From the entries below, output the line with "coordination) 2.032 Å" and each following line up to and including the line with "0.178 states/eV per atom", exactly as written.
Top of Excerpted data
## isolated slab with 8 metal-atom layers built from bulk ferroelectric Pca21 HfO2 in the (111) orientation, polarization along c, H2O adsorbed on both sides, 4 per side per 45 Å² surface cell
r2SCAN on r2SCAN+rVV10 geometries results
remark: not checked against measurements
E_rel of the parent crystal (reference: bulk monoclinic P21/c): 61.7 meV per cation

Computed values

crystal  space group  method  mean Cu-site bond distance (CN = 2) [Å]
CuBa2Fe2N3  No. 15  HSE06  1.888
C2H6Cu  No. 14  r²SCAN+D3(BJ)  2.016
Ca2RuCu3O6  No. 12  r2SCAN  1.810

First-principles data

Mg2Sc3Pd4, (0001)-cut slab, slab thickness of about 9 Å, indexed in the ordered cell, Sc atoms nearest the surface replaced with Zr
functional: HSEsol
near-Fermi-level density of states (DOS, window half-width ≈ 0.2 eV): 0.708 states/eV per atom

ordered Hf0.5Zr0.25Ti0.25N (space group No. 166), (11-20) slab, 6.3-Å-thick slab
functional: r2SCAN
remark: doubtful
near-Fermi-level density of states (DOS, window half-width ≈ 0.2 eV): 0.518 states/eV per atom

TiTaIr2 (space group No. 123), (110) slab, 10.2-Å-thick slab
functional: LDA
near-Fermi-level density of states (DOS, window half-width ≈ 0.2 eV): 0.756 states/eV per atom

SrPdSb (space group No. 187), (11-20) slab, 4.5-Å-thick slab
functional: HSE06
near-Fermi-level density of states (DOS, window half-width ≈ 0.2 eV): 0.763 states/eV per atom

Ba2IrNiZn6 (space group No. 166), (11-20) slab, 6.6-Å-thick slab
functional: r2SCAN
near-Fermi-level density of states (DOS, window half-width ≈ 0.2 eV): 0.498 states/eV per atom

Ti4Ru5Ge (space group No. 123), (101) slab, 11.9-Å-thick slab
functional: PBEsol
near-Fermi-level density of states (DOS, window half-width ≈ 0.2 eV): 0.486 states/eV per atom

ZrPt2Si2 (space group No. 129), (100) slab, 5.8-Å-thick slab
functional: r2SCAN
near-Fermi-level density of states (DOS, window half-width ≈ 0.2 eV): 0.554 states/eV per atom

ZrCo2P2, (100)-cut slab, slab thickness of about 7 Å, indexed in the ordered cell, Co atoms nearest the surface replaced with Mn
functional: HSE06
near-Fermi-level density of states (DOS, window half-width ≈ 0.2 eV): 0.302 states/eV per atom
spin polarisation of the electronic states near the Fermi level: -17.56 %
maximum local spin moment: 3.550 μB

Ir2Pt (space group P-3m1), (0001) surface, 13.4 Å film
functional: PBEsol
near-Fermi-level density of states (DOS, window half-width ≈ 0.2 eV): 1.428 states/eV per atom

Si3C (space group No. 63), (001) slab, 10.0-Å-thick slab
functional: r2SCAN
near-Fermi-level density of states (DOS, window half-width ≈ 0.2 eV): 0.228 states/eV per atom

ScAu8Ag2, (100)-cut slab, slab thickness of about 14 Å, indexed in the ordered cell, Ag atoms nearest the surface replaced with Li
functional: r2SCAN
remark: doubtful
near-Fermi-level density of states (DOS, window half-width ≈ 0.2 eV): 0.239 states/eV per atom

Ag2AsS3 (space group No. 44), (010) slab, 5.7-Å-thick slab
functional: r2SCAN+D3(BJ)-ATM
near-Fermi-level density of states (DOS, window half-width ≈ 0.2 eV): 0.171 states/eV per atom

DFT results

Calculations on Fe5 Ir1 (#65) with DFT-HSE06 yield a DOS within ~0.2 eV of EF of 0.308 states/eV per atom, an electron spin polarization in an energy window around EF of -27.62 % and a max. atomic spin moment ms of 3.200 Bohr magnetons.
With DFT-PBEsol, we obtain for B2 Ba1 Rh3 (#191) (+2% biaxial strain parallel to (0001), zero out-of-plane strain) a DOS within ~0.2 eV of EF of 0.294 states/eV per atom, an E(ε) − E(0) of 14.85 meV/atom and an avg. in-plane stress (+ = tension) of 8.297 GPa.
Calculations on Ti2 Y1 (#166) with optB86b-vdW yield a DOS within ~0.2 eV of EF of 1.425 states/eV per atom and a Fermi-surface average of vF of 2.372 10⁵ m/s.
Calculations on L10 AuCu (-1% strain applied along the [110] axis) with TPSS yield a DOS within ~0.2 eV of EF of 0.296 states/eV per atom, a Fermi-surface average of vF of 9.404 10⁵ m/s, an E(ε) − E(0) of 0.396 meV/atom and a longitudinal stress in uniaxial tension (+) or compression (−) of -0.767 GPa.
With vdW-DF2, we obtain for Ag1 Rh2 Y3 (#123) (in the unit cell of Sc3Rh2Ag) a DOS within ~0.2 eV of EF of 0.576 states/eV per atom.
Calculations on Ni3Sb (Pm-3m) with WC yield a DOS within ~0.2 eV of EF of 0.912 states/eV per atom and a Fermi-surface average of vF of 2.664 10⁵ m/s.
With LAK, we obtain for C1 N3 Ta2 W2 (#6) a DOS within ~0.2 eV of EF of 0.240 states/eV per atom.
With optB88-vdW, we obtain for Al1 Bi4 In3 (#160) a DOS within ~0.2 eV of EF of 0.095 states/eV per atom.
Calculations on Ag1 Au3 Ti2 (#99) with DFT-HSE06 yield a DOS within ~0.2 eV of EF of 0.312 states/eV per atom, an electron spin polarization in an energy window around EF of 36.43 % and a max. atomic spin moment ms of 0.637 Bohr magnetons.
Calculations on Hf2MnRh (P4/mmm) (-0.8% uniaxial strain along [110]) with DFT-HSE06 yield a DOS within ~0.2 eV of EF of 0.212 states/eV per atom, a Fermi-surface average of vF of 4.676 10⁵ m/s, an E(ε) − E(0) of 0.844 meV/atom and a longitudinal stress in uniaxial tension (+) or compression (−) of -1.974 GPa.
With r2SCAN+rVV10, we obtain for P2 Ru2 Y1 (#139) a DOS within ~0.2 eV of EF of 0.357 states/eV per atom.
With TM, we obtain for Zr2PtCuAl4 (Amm2) a DOS within ~0.2 eV of EF of 0.561 states/eV per atom.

First-principles data

We ran r²SCAN on a neutral Si vacancy defect in Cu2SiTe4 (I-42m) (35-atom cell, from the pure elements) and found that its defect formation energy is 1.37 eV.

Calculated properties

Compound	Symmetry	Functional	Calculated band gap [eV]
AuLu₂O₂Br₃	No. 11	DFT (r2SCAN)	2.07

1. (0001)-oriented LiAg₃ surface (P6₃/mmc), slab thickness = 11.7 Å: PBEsol electronic density of states at the Fermi level N(EF) 0.361 states/eV per atom
2. SbGaSe₂Te (R3m), 2D sheet, 2-layer-thick film: PBE electronic density of states at the Fermi level N(EF) 0.167 states/eV per atom
3. hexagonal Ag2O (P-3m1): r2SCAN+rVV10 electronic density of states at the Fermi level N(EF) 0.621 states/eV per atom, mean Fermi velocity ⟨vF⟩ 3.822 10⁵ m/s
4. (0 1 0)-oriented HgPb₂Sn surface (Cm), slab thickness = 6.8 Å: PBEsol (remark: doubtful) electronic density of states at the Fermi level N(EF) 0.379 states/eV per atom
5. (1 1 0)-oriented cobalt surface (Fm3̄m), slab thickness = 13.7 Å: PBE electronic density of states at the Fermi level N(EF) 1.166 states/eV per atom, near-EF spin polarization -72.73 %, largest local magnetic moment (spin contribution) 1.928 μ_B
6. (1 1 0)-oriented CsCl-type MgSc surface, slab thickness = 5.0 Å: WC (remark: doubtful) electronic density of states at the Fermi level N(EF) 1.704 states/eV per atom
7. TaNbC2 (P-6m2), (11-20) surface, 9.2 Å film: SCAN electronic density of states at the Fermi level N(EF) 0.285 states/eV per atom
8. ScSbSTe₂ (R3m): PBE+D3(BJ) electronic density of states at the Fermi level N(EF) 0.007 states/eV per atom
9. PtNiGeSi, thin film exposing the (010) face, ~12 Å thick, outermost Pt replaced by Pd: WC electronic density of states at the Fermi level N(EF) 0.509 states/eV per atom
10. SnCuO2 (Cm): r2SCAN+rVV10 electronic density of states at the Fermi level N(EF) 0.261 states/eV per atom
11. TiGe (P6₃/mmc): LDA electronic density of states at the Fermi level N(EF) 0.228 states/eV per atom, mean Fermi velocity ⟨vF⟩ 3.433 10⁵ m/s
12. (1 1 0)-oriented ordered MnGa₀.₅Al₀.₅ surface (Pmmm), slab thickness = 10.9 Å: PBE (remark: doubtful) electronic density of states at the Fermi level N(EF) 0.689 states/eV per atom, near-EF spin polarization -23.85 %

Calculated properties

crystal & symmetry & system & method & volume [Å³/atom] & experiment \\
\hline
Al2V5C3 & R-3m, no. 166 & - & GGA-PBEsol & 11.1 & - \\
Y4SnSiS2 & I-4m2 & - & SevenNet-0 (machine-learned potential) & 24.4 & - \\
Zn2Hg2CdTe5 & R3m, no. 160 & - & vdW-DF2 & 37.2 & - \\
GaCoMoC & P63mc, no. 186 & - & PET-OMat-S (machine-learned potential) & 12.1 & - \\
NiPdCoFe & P2/m, no. 10 & (001) biaxial strain, ε = +0.5% & EAM (force field) & 12.3 & - \\
silicon & Pm-3m, no. 221 & initial space group: Pm-3m & rev-vdW-DF2 & 16.3 & Si (Fd-3m): volume 20.02 Å³/atom (300 K, diffraction) \\
Ge7Si6C3 & R3m, no. 160 & external pressure of 6 GPa & MACE-MPA-0 (machine-learned potential) & 16.8 & - \\
Co4Rh & I4/m & - & vdW-DF2 & 12.6 & - \\
Nb3Si5C8 & P3m1 & - & optPBE-vdW & 12.1 & - \\
Li2Pt2La4In7Mg & P1, no. 1 & (001) biaxial strain, ε = -1% & GGA-PBEsol & 23.1 & - \\
Zn4Ag5 & I4/mmm, no. 139 & - & PET-OMat-S (machine-learned potential) & 16.6 & - \\
URhIn & P-62m & - & N12 & 20.6 & - \\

DFT results

We ran GGA-PBEsol on tetragonal dimolybdenum nitride ((001) plane strained biaxially by +3.6%, remaining dimensions unchanged) and found that its mean nearest-neighbor separation is 2.076 angstrom, its distance from molybdenum to the closest atom in its first coordination shell is 2.076 angstrom and its longest center-to-vertex distance in the Mo coordination polyhedron is 2.186 angstrom.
* MoPtGa (Cmmm), uniaxial strain ∥ [100]: +2%: PET-OMat-S (machine-learned potential) strain energy 1.048 meV/atom, uniaxial stress (tension positive) 1.253 GPa
* CaMgLa2O5 (Immm): MACE-MPA-0 (machine-learned potential) volume 15.0 Å^3/atom
* VPt2 (I41/amd), on the lattice of MnPt2: DFT-PBEsol mean nearest-neighbor separation 2.675 Å, ⟨d_NN⟩ (V site, 12-fold coordination) 2.716 Å
* MgTiBr6 (R-3): DFT-r2SCAN calculated band gap 1.46 eV
* InAs4Al2N7 (R3m), with the lattice vectors of InGa4Al2N7: DFT-PBEsol mean nearest-neighbor separation 1.881 Å, ⟨d_NN⟩ (As site, 4-fold coordination) 2.032 Å
* NbCoCu4 (F-43m), -3% (001) biaxial strain: HSEsol (remark: doubtful: the average over energy may be far from the value at the Fermi level itself, and can even change the other way) density of electronic states g(E) within roughly 0.2 eV on either side of the Fermi level 0.178 states/eV per atom
* ScTaFeGe2 (C2/m): MACE-MPA-0 (machine-learned potential) formation energy -0.46 eV atom⁻¹
* Si2Ge3 (R3m): GFN1-xTB (tight binding) volume 23.4 Å^3/atom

Computed values

Within r2SCAN+rVV10, lead tetrafluoride (P4/nbm, no. 125) is found to have a magnetic moment of 0.00 Bohr magnetons per atom.
Within PBE, MgCuP (Pnma) is found to have a magnetic moment of 0.00 Bohr magnetons per atom.
Cr2KSbO6 (P63/m, no. 176) was studied in r²SCAN, where its crystal density equals 3.96 g/cm^3 and its crystal binding energy relative to isolated atoms equals 4.84 eV per atom.
Bi2SmO4I (P4/mmm, no. 123) was studied in r2SCAN+rVV10, where its crystal density equals 8.43 g/cm^3 and its energy relative to competing phases equals -88 meV atom⁻¹.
Simulation summary

W3MoSi8 [Cmmm], -0.5% equibiaxial strain in (100); GGA-PBE (remark: doubtful: the average over energy may be far from the value at the Fermi level itself, and can even change the other way); electronic density of states near the Fermi level (within about 0.4 eV) 0.124 states/eV per atom
Co7Ge4 [P-6m2]; LDA; electronic density of states near the Fermi level (within about 0.4 eV) 1.136 states/eV per atom; spin polarization ratio near the Fermi energy -17.97 %; largest local spin magnetic moment μ_spin 0.673 μ_B
Nb6AsP5 [Imm2]; GGA-PBEsol; electronic density of states near the Fermi level (within about 0.4 eV) 0.264 states/eV per atom
MnFe2Pt3Ni6 [Pmm2], +3.6% biaxial strain in the (100) plane, other dimensions held; GGA-PBEsol; electronic density of states near the Fermi level (within about 0.4 eV) 0.811 states/eV per atom; spin polarization ratio near the Fermi energy -40.00 %; largest local spin magnetic moment μ_spin 3.546 μ_B; E_strain 42.14 meV atom⁻¹; average of the two in-plane principal stresses (tension taken as positive) 14.81 GPa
First-principles data

CaGa4O7 (space group C2/c), -2% biaxial strain in the (001) plane by HSE06@PBE => calculated E_gap 4.3 eV
Ge2Si (space group I-4m2, No. 119) by GW (G₀W₀@PBE) => calculated E_gap 0.9 eV
La4TeS3O4 (space group Cm, No. 8) by DFT-HSE06 => calculated E_gap 1.6 eV
Cd3SeTe2 (space group P3m1, No. 156) by rSCAN => calculated E_gap 0.7 eV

According to GGA-PBEsol, Rb2PdH6 (Fm-3m) (-1% biaxial strain in the (001) plane) has an E_strained − E_unstrained of 0.285 meV per atom and a mean in-plane normal stress in the tension-positive convention of -0.268 GPa.
At the r²SCAN level, HfRh₄In₂Si (hafnium rhodium indium silicide) (P4/mmm, tetragonal) ((001) biaxial strain, ε = -2%) (remark: doubtful) shows an E_strained − E_unstrained of 8.242 meV per atom.
According to MACE-MPA-0 (machine-learned potential), Ca4ZnO5 (I4) (+1.5% biaxial strain in the (001) plane, other dimensions held) has an E_strained − E_unstrained of 4.730 meV per atom and a mean in-plane normal stress in the tension-positive convention of 3.598 GPa.
At the GGA-PBEsol level, A15 V₃Ir (sheared by +3% between the [110] and [001] axes) shows an E_strained − E_unstrained of 4.119 meV per atom and a shearing stress (τ) of 3.312 GPa.
According to MS-PBEl, Cs₂LiYI₆ (cesium lithium yttrium iodide) (Fm3̄m, cubic) (-1% strain applied along the [110] axis) has an E_strained − E_unstrained of 0.214 meV per atom and a stress along the uniaxial loading direction (positive for tension) of -0.147 GPa.
At the GGA-PBEsol level, intermetallic MgTiFe₄ (F4̄3m, cubic) (-0.5% strain applied along the [111] axis) (remark: doubtful) shows an E_strained − E_unstrained of 0.299 meV per atom and a stress along the uniaxial loading direction (positive for tension) of -1.301 GPa.
At the MACE-MPA-0 (machine-learned potential) level, TaNb₂Si₂ (tantalum niobium silicide) (P4/mbm, tetragonal) ((110) biaxial strain, ε = +0.8%) shows an E_strained − E_unstrained of 2.463 meV per atom and a mean in-plane normal stress in the tension-positive convention of 3.101 GPa.
At the PET-OMat-S (machine-learned potential) level, SrMg5P4 (P-3m1) (+0.75% shear strain between [11-20] and [0001]) shows an E_strained − E_unstrained of 0.125 meV per atom and a shearing stress (τ) of 0.251 GPa.
According to r²SCAN, Pb₃Sn₃S₄Se₂ (P3m1, trigonal) (uniaxial strain ∥ [112̄0]: -3%, transverse dimensions constant) has an E_strained − E_unstrained of 6.543 meV per atom and a stress along the uniaxial loading direction (positive for tension) of -2.777 GPa.
At the MACE-MPA-0 (machine-learned potential) level, ordered Hf₀.₅Ti₀.₅MoN (Pm, monoclinic) (sheared by +2.25% between the [001] and [010] axes) shows an E_strained − E_unstrained of 1.763 meV per atom and a shearing stress (τ) of 1.970 GPa.
According to DFT-LDA, L10 CoPt (P4/mmm) (-2.25% biaxial strain in the (001) plane, other dimensions held) (remark: doubtful) has an E_strained − E_unstrained of 28.78 meV per atom.
At the rev-vdW-DF2 level, Ga₄AlInN₆ (gallium aluminum indium nitride) (Cmmm, orthorhombic) (-1.6% strain applied along the [001] axis) shows an E_strained − E_unstrained of 1.882 meV per atom and a stress along the uniaxial loading direction (positive for tension) of -3.775 GPa.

Calculated properties

compound  symmetry  system  functional  remark  result  experiment
CsCl-type CsI  Pm-3m  (110) surface, 6.4 Å film  PBEsol  -  electron affinity (EA) 1.50 eV  CsI (Pm-3m): electron affinity = 0.1 eV
ordered Cd0.5Zn0.5O  No. 156  -  r2SCAN  -  calculated E_LUMO − E_HOMO 0.038 eV  -
rhombohedral Bi2Te3  -  two-dimensional structure, 2-layer-thick film  PET-OMat-S+D3(BJ) (machine-learned potential)  -  cleavage energy Ecl 0.41 J m⁻²  -
ordered SnSe0.5Te0.5  No. 166  Bi-on-Sn substitution, on 1 of 14 sublattice sites  LDA  -  substitution energy 0.69 eV  -
Ga2NP  No. 115  C-on-N substitution, on 1 of 8 sublattice sites  LDA  -  unit-cell edge length a 3.455 Å; lattice parameter c 5.032 Å; mean distance between the dopant and its 4 nearest neighbours 1.991 Å; ΔV/V (per-atom volumes) 0.111 %  -
Zr2GeSiO8  P-4m2  Al substituting for Zr, 1 in 4  PBEsol  -  calculated largest energy gap near the Fermi level 4.613 eV; calculated E_LUMO − E_HOMO 0.000 eV  -
rutile IrO2  -  -  PBEsol  -  unit-cell edge length a 4.485 Å; lattice parameter c 3.165 Å  a = 4.49, c = 3.14 Å (rutile)
TaPbS2  No. 194  (11-20) slab, d_slab = 5.1 Å  r2SCAN+SOC  doubtful: it includes the strain energy of another functional's geometry  E_surf 1.03 J m⁻²  -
Bottom of Excerpted data
**Task output:**
* InAs4Al2N7 (R3m), with the lattice vectors of InGa4Al2N7: DFT-PBEsol mean nearest-neighbor separation 1.881 Å, ⟨d_NN⟩ (As site, 4-fold coordination) 2.032 Å
* NbCoCu4 (F-43m), -3% (001) biaxial strain: HSEsol (remark: doubtful: the average over energy may be far from the value at the Fermi level itself, and can even change the other way) density of electronic states g(E) within roughly 0.2 eV on either side of the Fermi level 0.178 states/eV per atom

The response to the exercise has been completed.